The Death of Death

Once again killing on a great scale has been taking place, this time in a land in which Paradise is said to have once lay--the valley between the Tigris and Euphrates rivers. Today's killing is no worse than history's countless massacres, perhaps even more restrained. Some suggest that it was necessary to forestall future killings. In any case, it is the sad, solitary privilege of human beings to kill our own consciously, as well as to commit suicide.

This is so, we can rightfully assume, because human beings are the only beings that comprehend death--that of others as well as our own. We all know that we will die one day. "You are one being among many/Only you hang on to Beauty/And know: you must part," wrote the poet Reiner Kunze. This knowledge penetrates every moment of our lives. Media in vita in morte sumus - in the midst of life, we are surrounded by death--went a medieval song. Heidegger made the knowledge of death key to the understanding of what it means to live.

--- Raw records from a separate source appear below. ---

# Machine-learning estimates for possibly hypothetical materials

Q: What does ML-r2SCAN with HSE06 band edges give for NiSb2 on 3C-SiC(110) (remark: this method failed a lab check)?
A: The electron injection barrier is 0.65 eV.

Q: What does ML-r2SCAN with HSE06 band edges give for AuCu3 on Ge(111) (remark: this method failed a lab check)?
A: The electron injection barrier is 0.65 eV.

Neural-network predictions (not calculations)

ML-r²SCAN+rVV10 gives hexagonal NbN(10-10) deposited on rhombohedral Bi2Te3(0001) (remark: this method failed a lab check) a work of separation (WoS) of 0.31 J/m².
ML-r²SCAN+rVV10 predicts that I4/mmm Ba2HfS4(001) on F-43m GaAs(110) (remark: this method failed a lab check) has a work of separation (WoS) of 0.43 J/m².
ML-r²SCAN+rVV10 gives Imma Ca3GeO(110) on P63mc CdBr2(0001) [4H polytype] (remark: this method failed a lab check) a work of separation (WoS) of 0.72 J/m².
ML-r²SCAN+rVV10 gives C15 LuIr2(111) deposited on hexagonal BeO(11-20) (remark: this method failed a lab check) a work of separation (WoS) of 1.43 J/m².
ML-r²SCAN+rVV10 predicts that fcc Ag(110) deposited on orthorhombic Sr2In2O5(100) (remark: this method failed a lab check) has a work of separation (WoS) of 1.69 J/m².
ML-r²SCAN+rVV10 predicts that R-3m CuCrO2(1-102) on P4/nmm SrHCl(001) (remark: this method failed a lab check) has a work of separation (WoS) of 0.45 J/m².
ML-r²SCAN+rVV10 predicts that I41/amd TaBO4(100) on F-43m AlAs(110) (remark: this method failed a lab check) has a work of separation (WoS) of 1.41 J/m².
ML-r²SCAN+rVV10 predicts that rock-salt HoAs(100) deposited on zinc-blende AlSb(100), lattice match 2 (remark: this method failed a lab check) has a work of separation (WoS) of 0.97 J/m².
ML-r²SCAN+rVV10 gives Cmc21 Si2N2O(010) on Pm-3m BaNbO3(100) (remark: this method failed a lab check) a work of separation (WoS) of 2.59 J/m².
ML-r²SCAN+rVV10 gives hexagonal SrAg5(11-21) deposited on cubic LaMg(100) (remark: this method failed a lab check) a work of separation (WoS) of 1.77 J/m².
ML-r²SCAN+rVV10 gives monoclinic Cu2GeS3(010) deposited on SiO2(110) [I-42d] (remark: this method failed a lab check) a work of separation (WoS) of 1.36 J/m².
ML-r²SCAN+rVV10 predicts that Fm-3m LiBr(110) on Fm-3m HfO2(110), fit 4 (remark: this method failed a lab check) has a work of separation (WoS) of 1.07 J/m².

Death isolates every individual, because there is no such thing as collective dying. Everyone dies alone. Those who realize this are thus tempted to deny any meaning to human conduct; everything, it seems, is futile in the end, because in dying we leave society and society leaves us. On the other hand, only the knowledge of our mortality provides our existence with its preciousness. If we did not die, everything would lose meaning. Everything we do today, we could do tomorrow.